What’s in store for your Loop 1604 commute?

People mill about at a meeting for Loop 1604

People mill about at a meeting earlier tonight for Loop 1604

Here’s the gist of what’s being laid out, in a series of public meetings wrapping up tonight, for Loop 1604’s future.

The problem, officials say, is that traffic demand in 25 years will be twice as much as what can fit on the highway today. The lanes can currently handle about 80,000 vehicles a day, but demand is 110,000 now and will surge to 155,000 by 2035.

An environmental study is sizing up impacts of three basic strategies:

Buses and passenger rail. At best, this can meet 15 percent of demand when you consider that top-notch transit cities such as San Francisco, Washington and Boston snare about that much of the trips in those cities.  

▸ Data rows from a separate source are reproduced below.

Simulation summary

crystal, method, remark, result
ZrOS(100) [P213] covered by ZnGa2Te4(100) [I-4], r2SCAN+rVV10, -, work of separation 1.27 J/m²; shortest distance across 2.27 Å; interface dipole 0.22 eV
Zn2PN3(100) [Cmc21] covered by MoP2(010) [Cmc21], r2SCAN+rVV10, this method failed a lab check: work of separation, work of separation 0.80 J/m²
P42/nmc HfO2(100) on F-43m BN(110), r2SCAN+rVV10, -, work of separation 2.60 J/m²; shortest distance across 1.53 Å; interface dipole -2.55 eV
Pnnm FeAs2(010) on P21/c La2Si2O7(001), r2SCAN+rVV10, -, work of separation 0.64 J/m²; shortest distance across 1.96 Å; interface dipole 1.73 eV
Cu3Ge(100) [Pmmn] covered by CoSi(111) [P213], r2SCAN+rVV10, -, work of separation 3.01 J/m²; shortest distance across 2.27 Å; contact potential 0.24 eV
CsS(101) [Immm] covered by Cu2SnS3(010) [Cc], r2SCAN+rVV10, -, work of separation 0.68 J/m²; shortest distance across 2.49 Å; interface dipole 3.50 eV
ZrO2(001) [P42/nmc] covered by Ru5Si3(100) [Pbam], r2SCAN+rVV10, this method failed a lab check: work of separation, work of separation 1.64 J/m²
Pm-3m Ba3SnO(110) on R-3 Ba2BiSbO6(10-14), r2SCAN+rVV10, this method failed a lab check: work of separation, work of separation 1.17 J/m²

Ge2SiO6 (#72) by DFT (r2SCAN) → density 3.30 g/cm³, cohesive energy 5.42 eV/atom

| Formula | Symmetry | Case | Method | Remark | Calculated bandgap [eV] | lab value |
|---|---|---|---|---|---|---|
| GeSb2Te4 | - | free-standing 2D crystal, +1% uniaxial strain along the shortest lattice vector | DFT-r2SCAN | doubtful: the k-points may have missed a band edge, or a crossing of bands | 0.48 | - |
| C4H12Br6O4Ta2 | P-1 | -1.5% isotropic strain within the (001) plane | rVV10 | - | 2.39 | - |
| C4H12Si | Pnma | at 8 GPa | DD-r2SCANH | - | 9.60 | - |
| ordered CdAl0.5In1.5S4 | R-3m | - | DD-RSH-CAM | - | 2.86 | - |
| ordered LuTe0.5S0.5 | R-3m | - | HSEsol+SOC | - | 0.00 | - |
| Sr2ZrBiO6 | P2_1/c | uniaxial [010] strain of +1.5%, laterally clamped | DFT-r2SCAN | - | 0.00 | - |
| Fe3CoSi4 | R3 | - | OFR2 | - | 0.00 | - |
| C6H8I4Hg2N2 | P-1 | at 8 GPa | HSE12 | - | 2.50 | - |
| ordered Ga0.2Al0.8As | I-4m2 | +2% strain applied along the [110] axis | DFT-HSE06 | - | 2.02 | - |
| LaAuPb | P6_3mc | applied [1-100]–[0001] shear of +0.75% | DFT-PBEsol | - | 0.00 | - |
| Hf3Ni4Ge4 | Immm | - | DFT-r2SCAN | - | 0.00 | - |
| TaNb6MoC4 | P3m1 | - | DFT (LDA) | - | 0.00 | - |
| SrCa2WN4 | Pmn2_1 | - | vdW-DF2 | - | 2.61 | - |
| B20 NiSi | P2_13 | applied [001]–[110] shear of +1.5% | DFT-r2SCAN | - | 0.00 | unstrained NiSi (Pnma): band gap 0 eV (metallic, no gap) |
| B2 PbS | - | at 1.5 GPa | DFT-HSE06 | - | 0.00 | PbS (Fm-3m) at ambient pressure: band gap 0.41 eV (bulk) |
| LaInHgS3 | Cmcm | +0.5% strain applied along the [100] axis | DFT-HSE06 | - | 1.29 | - |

Simulation summary

* Sr3GeO5 (P-43m), on the lattice of Ba3GeO5: r2SCAN calculated VBM–CBM gap 2.56 eV
* Au2CrO2 (P-3m1): WC (remark: doubtful) DOS within ~0.2 eV of E<sub>F</sub> 0.475 states/eV per atom
* Al<sub>7</sub>Ni (Fm-3m, #225): PBEsol (remark: doubtful: the k-mesh, or the interpolation on it, may be too coarse) DOS within ~0.2 eV of E<sub>F</sub> 0.475 states/eV per atom
* TlSr<sub>2</sub>IO<sub>6</sub> (R3, #146): r2SCAN (remark: without LO-TO splitting) maximum zone-center phonon frequency (no LO-TO splitting) 675 cm^-1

DFT results

4-layer WSe2 slab in the AbA CaC AcA CaC stacking configuration, stacking sequence read from the bottom up, capital letters denote anions
functional: r2SCAN+rVV10
separation of the closest atomic planes of layers 1 and 2 (numbered bottom to top): 3.273 angstrom
separation of the closest atomic planes of layers 2 and 3 (numbered bottom to top): 3.256 angstrom
separation of the closest atomic planes of layers 3 and 4 (numbered bottom to top): 3.260 angstrom

5-layer stack of MoS2 in AbA BcB CaC AcA CbC stacking, stacking sequence read from the bottom up, capital letters denote anions
functional: rev-vdW-DF2
remark: not checked against measurements
separation of the closest atomic planes of layers 1 and 2 (numbered bottom to top): 3.018 angstrom
separation of the closest atomic planes of layers 2 and 3 (numbered bottom to top): 3.017 angstrom
separation of the closest atomic planes of layers 3 and 4 (numbered bottom to top): 3.041 angstrom
separation of the closest atomic planes of layers 4 and 5 (numbered bottom to top): 3.019 angstrom

5-layer stack of BN in Ab Ca Bc Cb Ba stacking, stacking sequence read from the bottom up, capital letters denote anions
functional: r2SCAN+rVV10
separation of the closest atomic planes of layers 1 and 2 (numbered bottom to top): 3.277 angstrom
separation of the closest atomic planes of layers 2 and 3 (numbered bottom to top): 3.261 angstrom
separation of the closest atomic planes of layers 3 and 4 (numbered bottom to top): 3.269 angstrom
separation of the closest atomic planes of layers 4 and 5 (numbered bottom to top): 3.275 angstrom

5-layer stack of WS2 in AbA BcB CaC AcA CbC stacking, stacking sequence read from the bottom up, capital letters denote anions
functional: r2SCAN+rVV10
separation of the closest atomic planes of layers 1 and 2 (numbered bottom to top): 3.129 angstrom
separation of the closest atomic planes of layers 2 and 3 (numbered bottom to top): 3.119 angstrom
separation of the closest atomic planes of layers 3 and 4 (numbered bottom to top): 3.128 angstrom
separation of the closest atomic planes of layers 4 and 5 (numbered bottom to top): 3.130 angstrom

Computed values

Hf(NEtMe)4 adsorbed on amorphous SiO2 with 4.1 F per nm², not dissociated, surface concentration 0.69E14 cm-2 / rev-vdW-DF2//r2SCAN+rVV10 (remark: not checked against measurements; one small patch, and a learned potential made the glass; the surface is metastable, as it has a lower form) / binding energy to the surface (negative if bound) -1.17 eV
MoCl4/SiH3Cl thermal ALD of MoSi2 (MoCl4 dosed first) on Si-terminated t-MoSi2(112) (t = tetragonal), doses: 10 Pa for 2 s then 100 Pa for 10 s, with 5 s purges / a mean-field microkinetic model on rev-vdW-DF2 (worse than guessing on published processes) (remark: this model missed its lab check; some by-products' volatility is assumed; saturation is unsure, as dense layers rebuild the surface; self-limited growth, off the film's composition) / net Mo growth per cycle at 200 °C 0.16 atoms/nm² / net Si growth per cycle at 200 °C 0.098 atoms/nm²
single gas-phase pair of neutral Cl and Ga atoms, lowest state found, referenced to the free atoms / scalar-relativistic r2SCAN (remark: not checked against measurements) / interatomic potential energy U(r) at r = 1.8 Å -3.140 eV / interatomic potential energy U(r) at r = 2 Å -4.577 eV
single gas-phase pair of neutral Ga and Y atoms, lowest electronic state found, unrestricted calculation / scalar-relativistic ωB97M-V (remark: unlike r2SCAN's) / N_α − N_β at R = 0.9 Å 0.00 / N_α − N_β at R = 2.2 Å 2
the gas-phase dissociative electron attachment e⁻ + YH2(NH2) → YH2⁻ + NH2 / r2SCAN-D4//ωB97X-D3(BJ) (remark: not checked against measurements) / thermodynamic threshold energy at 0 K 3.30 eV
amorphous InGaZnO4 quenched at 270 K/ps, O atom (neighbours Ga at 1.82 Å (which has 4 O), In at 2.10 Å (5 O), In at 2.25 Å (6 O); 2.72 Å from the defect) at interstitial H (charge -1; as H on metal; nearest metals In at 1.8 Å, In at 1.9 Å, In at 2.6 Å, Zn at 3.2 Å and In at 3.6 Å) / LAK ΔSCF on r2SCAN geometries (remark: not checked against measurements; a learned potential made the glass; usually not the lowest form at this charge; without the cell's charged background, about 0.2 eV higher per unit of positive charge) / O 1s binding energy relative to the average for oxygen in the defect-free film 0.00 eV
CoSi [P2_13, no. 198], freestanding (100) thin film (t = 1.31 nm), 24 atomic layers thick, both Co/Si surface layers 0.87 Å above the subsurface Co/Si layer as cut / PBEsol on rescaled r2SCAN geometries (remark: functionals differ widely on its moments) / largest local magnetic moment on any atom 0.00 μ_B
amorphous Al2O3 with 7.2 OH/nm², reaction O-H* + WF6 → O-WF5* + HF, at a gas pressure of 10 Pa, in a 1.11 nm² simulation cell / transition-state theory on r2SCAN+rVV10 (remark: this method missed its lab check on sticking probabilities; a higher saddle may lie on the way; one patch of a glass that a learned potential made; other bonds change too; the slab has a lower form) / log10 of the back-reaction rate constant in s⁻¹ at 250 °C 8.7 / log10 of the reaction probability at 250 °C 0.0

Simulation summary

We ran PBEsol on HSE06 geometries on the C<sub>Al</sub>–N<sub>O</sub> center in corundum (Al<sub>2</sub>O<sub>3</sub>) (charge -1, spin 1/2, about C1 symmetry, nucleus: Al with 5 O at 1.76 to 2.08 Å and 1 N at 1.99 Å, 2.96 Å from the atom with the most spin) (remark: this charge is never the stable one) and found that its e²qQ/h of ²⁷Al is -4.93 MHz and its N↑ − N↓ in the atom's Voronoi cell is 0.024 electrons.

We ran r2SCAN on HSE06 geometries on P<sub>Al</sub> in wurtzite AlN (charge +1, spin 1/2, about Cs symmetry, nucleus: Al with 4 N at 1.86 to 1.93 Å, 3.15 Å from the atom with the most spin, mean of 2 alike) (remark: this charge is never the stable one) and found that its e²qQ/h of ²⁷Al is 5.24 MHz and its N↑ − N↓ in the atom's Voronoi cell is 0.015 electrons.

Computed values

KCuH2 [C2/m], neutral Cu vacancy, 32-atom cell by LDA (remark: doubtful) -> net spin moment of the cell 0.296 μB, largest spin moment on one atom 0.084 μB
AuMg₄Rh [P2/m, No. 10] by MVS -> density of states within about 0.4 eV of the Fermi level 0.376 states/eV per atom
Compound	Space group	System	observed	Method	Remark	Result
vanadium ruthenium silicide (V3Ru4Si)	R-3m	(10-11)-oriented surface	-	DFT-r2SCAN	-	E_surf 2.69 J/m²
La3GeI3	I4132	-	-	r2SCAN+rVV10	-	crystallographic density Dx 5.71 g/cc; E_hull (compound itself excluded from the hull) -37 meV per atom; cohesive energy 4.51 eV atom⁻¹; DOS at EF 0.41 per eV per atom
cubic SnRb2I6	-	-	-	DFT-HSE06	-	calculated Eg (direct) 0.68 eV
V2Si4O11	P-1	-	-	r2SCAN+U	-	bulk modulus B0 93 GPa
InSbTe3	R3m	-	-	r2SCAN+rVV10	-	shear modulus G 11 GPa; Young's modulus 29 GPa
double perovskite ScBa2SbO6	-	-	-	diffusion Monte Carlo on cohesion (with LDA's fixed nodes, against r2SCAN)	-	diffusion Monte Carlo correction to the cohesive energy -0.07 eV atom⁻¹
chalcopyrite InAgS2	I-42d	(102)-oriented surface	-	DFT-r2SCAN	-	E_surf 0.49 J/m²
Zr4AuIn3	P4/mmm	-	-	DFT-r2SCAN	-	E_f -0.47 eV atom⁻¹
lithium holmium palladium oxide (LiHoPd6O8)	Pm-3	-	-	r2SCAN+rVV10	4f moments left out	magnetic moment 0.00 μ_B/atom
samarium vanadium antimonide (SmVSb3)	Pbcm	-	-	DFT-PBEsol	-	E_f -0.58 eV atom⁻¹
AlSrSiH	P3m1	-	band gap = 0.63 eV (powder, optical absorption)	DFT-HSE06	-	calculated energy gap 1.14 eV
Na4P4O12·4H2O	P-1	-	NaH2PO4 (P21/c): formation enthalpy = -1536.8 kJ/mol (298 K)	r2SCAN+rVV10	-	E_f -1.92 eV atom⁻¹
NaTeF5	Pnma	-	-	diffusion Monte Carlo on cohesion (with LDA's fixed nodes)	-	DMC atomization energy per atom 3.50 eV atom⁻¹
barium platinum oxide (BaPtO3)	P63mc	-	-	DFT-r2SCAN	-	calculated energy gap 2.40 eV
orthorhombic SiSe2	Ibam	-	-	rev-vdW-DF2	-	interchain binding energy 129 meV/Å; ΔE (isolated chain − lowest-energy solid) 147.8 meV/Å
silver zinc gallium sulfide (AgZn3GaS5)	C2221	-	-	DFT-HSE06	-	calculated energy gap 2.78 eV
zirconium boride (ZrB)	R-3m	(0001)-oriented surface	-	DFT-r2SCAN	-	E_surf 1.76 J/m²
InTi2C MAX phase	-	-	-	DFT-r2SCAN	-	average volume per atom 15.0 Å³/atom
magnesium titanium oxide (MgTi2O4)	I41/a	-	-	r2SCAN+U	-	calculated Eg (direct) 0.98 eV
niobium carbide (Nb2C)	Pbcn	-	-	DFT-r2SCAN	-	magnetic moment 0.00 μ_B/atom
CoGa4Al	I4/mcm	-	-	DFT-r2SCAN	-	bulk modulus B0 101 GPa
magnesium molybdenum nitride (Mg3MoN4)	Pmn21	(230)-oriented surface	-	DFT-r2SCAN	-	E_surf 1.33 J/m²
CuBSeS	I212121	-	-	DFT-r2SCAN	-	bulk modulus B0 109 GPa
spinel Sn3N4	-	compare: elements	band gap = 1.55 eV (γ, spinel)	DFT-PBEsol	-	GGA-PBEsol bandgap Eg 0.48 eV
lanthanum silicide (LaSi)	Cmcm	-	-	DFT-r2SCAN	the magnetic order is undecided	magnetic moment 0.07 μ_B/atom
Li2RuO3	P21/m	-	-	DFT-r2SCAN	the magnetic order is undecided	maximum local moment m_max 0.58 Bohr magnetons; magnetisation μ0M 0.22 T; Fermi-level spin polarization magnitude 100 %; energy gain of the FM state over the most stable alternative spin configuration -1 meV per magnetic atom
BiTlP2S6	P21	(102)-oriented surface	-	r2SCAN+rVV10	-	E_surf 0.31 J/m²
Mn2Ga3	P4/m	-	-	DFT-r2SCAN	-	E_f -0.17 eV atom⁻¹
RuSi4P4	P1	-	band gap = 1.9 eV (powder, diffuse reflectance)	DFT-HSE06	-	calculated energy gap 2.24 eV
Au7ZnAl2 intermetallic	I4/mmm	(114)-oriented surface	-	DFT-r2SCAN	perhaps lowered by a distortion	E_surf 0.89 J/m²
A-type Y2O3	P-3m1	-	-	AFQMC on cohesion (against r2SCAN)	-	change in cohesive energy on going from DFT to auxiliary-field QMC 0.05 eV atom⁻¹
NiSnF6	R-3	-	-	r2SCAN+U	-	crystallographic density Dx 4.68 g/cc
1. RbCuZnSe2 (space group Cmme): HISS isotropic aggregate VS 1.359 km s⁻¹, θD from the mean sound velocity 152.0 K
2. Rh2PtCoAl4 (space group R-3m, no. 166): HSE06 isotropic aggregate VS 3.376 km s⁻¹, θD from the mean sound velocity 473.5 K
3. Ag3VS2Te2 (space group Cmm2): PBEsol isotropic aggregate VS 1.475 km s⁻¹, θD from the mean sound velocity 162.8 K
4. Al4PAs3 (space group R3m, no. 160): PBEsol isotropic aggregate VS 3.474 km s⁻¹, θD from the mean sound velocity 409.1 K
5. TiZnIr2 (space group P4/mmm, no. 123): PBEsol isotropic aggregate VS 2.481 km s⁻¹, θD from the mean sound velocity 344.9 K
6. SrCa3Sb4N4 (space group Cm, no. 8): PET-OMAD-S (machine-learned potential) isotropic aggregate VS 2.514 km s⁻¹, θD from the mean sound velocity 301.7 K
7. GaAl6As7 (space group R3m, no. 160): PBEsol isotropic aggregate VS 3.193 km s⁻¹, θD from the mean sound velocity 372.7 K
8. V3InO6 (space group R3): PBEsol isotropic aggregate VS 3.316 km s⁻¹, θD from the mean sound velocity 508.3 K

Calculated properties

According to DFT-LDA, Mn2AgAuCu2Al2 (space group #115) has a net moment of 0.9 μB/atom.

At the GGA-PBEsol level, the (10-11) surface of Co3Ge2 (space group #166) (4.2 Å thick layer) (remark: doubtful) shows a net moment of 0.7 μB/atom.

At the HSE03 level, the (110) surface of Mn3Pt2Ni5 (space group #47) (4.2 Å thick layer) shows a net moment of 1.8 μB/atom.

At the r²SCAN level, the (100) surface of YFe2BSi (space group #107) (5.6 Å thick layer) shows a net moment of 0.8 μB/atom.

Simulation summary

According to r2SCAN, tetragonal SrWO4 has a conduction-band effective mass of 3.01 m₀.
According to r2SCAN, Cs2NaNbOBr5 (I4mm) has a nearest-neighbor distance averaged over all atoms of 2.679 angstrom, a lattice parameter a of 7.930 angstrom, a cell length c of 9.912 angstrom and a d_avg (Br site to first-shell neighbours) of 2.739 angstrom.
At the PBEsol+DMFT level, TaMoN (P4/nmm) shows a calculated band-gap energy of 0.00 eV.
According to r2SCAN, Cd2SnSiAs4 (I-42m) has a calculated band-gap energy of 0.00 eV.
According to PBEsol, La5Y3Sb8 (R-3m) has a V/N of 31.7 Å^3/atom.
At the HSE06 level, an ultrathin sheet of PbFI (+2% uniaxial strain in its plane, at right angles to a shortest lattice vector) shows an ionization energy of 7.18 eV.
According to MACE-MPA-0 (machine-learned potential), TaNb3Mo3Al (R3) (-0.75% biaxial strain in the (11-20) plane) has a strain energy E_s of 1.447 meV per atom and an avg. in-plane stress (+ = tension) of -1.838 GPa.
At the HSE06 level, Hg3BeS2Se2 (Cmm2) shows a calculated lowest direct bandgap of 1.174 eV and a median of the energy distribution of optical transitions of 4.863 eV.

Cd4Zn3S7 (R3m)
functional: Stillinger-Weber (force field)
B0: 77 GPa

BaLaNiO4 (I4mm)
functional: GGA-PBEsol
B0: 146 GPa

ordered Mg0.5Zn0.5O (I41/amd)
functional: GGA-PBEsol
B0: 174 GPa

BaCoNiP2 (I-4m2)
functional: SevenNet-l3i5 (machine-learned potential)
B0: 73 GPa

V10CuAg (C2/m)
functional: HSE
B0: 185 GPa

ordered Ga0.5Al0.5Sb0.75As0.25 (Pmm2)
functional: GGA-PBEsol
B0: 56 GPa

SnSi3CGe3 (Amm2)
functional: PET-OMAD-S (machine-learned potential)
B0: 77 GPa

W5NbAl2 (P-4m2)
functional: PET-OMAD-S (machine-learned potential)
B0: 229 GPa

BaCo2B2 (I4/mmm)
functional: MACE-MPA-0 (machine-learned potential)
B0: 77 GPa

CaZnO2 (P4/mmm)
functional: HSE
B0: 121 GPa

NiPdGaAl (F-43m)
functional: GGA-PBEsol
B0: 171 GPa

Sr3Cr2O6 (I4/mmm)
functional: GGA-PBEsol
B0: 120 GPa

Managing and improving traffic flows. This is done with engineering, like the super street idea, and behavior incentives that range from carpooling to staggered work hours and telecommuting. California enacted laws requiring large employers to use such commuting strategies but cut traffic just 3 percent.

Adding four lanes to the highway. Since each lane can handle about 20,000 vehicles a day, that would do the trick.

So you can see where the math leads. 

However, a dozen various community criteria will also drive decisions, and that produces a little more mix into the approaches.

That brings us to the proposed options:

ONE: Add lanes in the median. Weaving and merging would increase. Adding multi-modal solutions might require additional right of way. 

TWO: Add managed lanes to the median, which can restrict use based on things such as paying tolls, sharing rides or riding transit. Adding other multi-modal solutions could require additional right of way.

THREE: Add managed lanes between frontage roads and existing main lanes. Long stretches might need to be elevated, which is expensive. The median could later be retrofitted for use as a multi-modal corridor. 

There it is. My money’s on TWO rising to the top.

And tolls? I’d bet on that too, though the Alamo Regional Mobility Authority is open to multiple sources. It’s just that, as hot as toll roads are, so is raising taxes.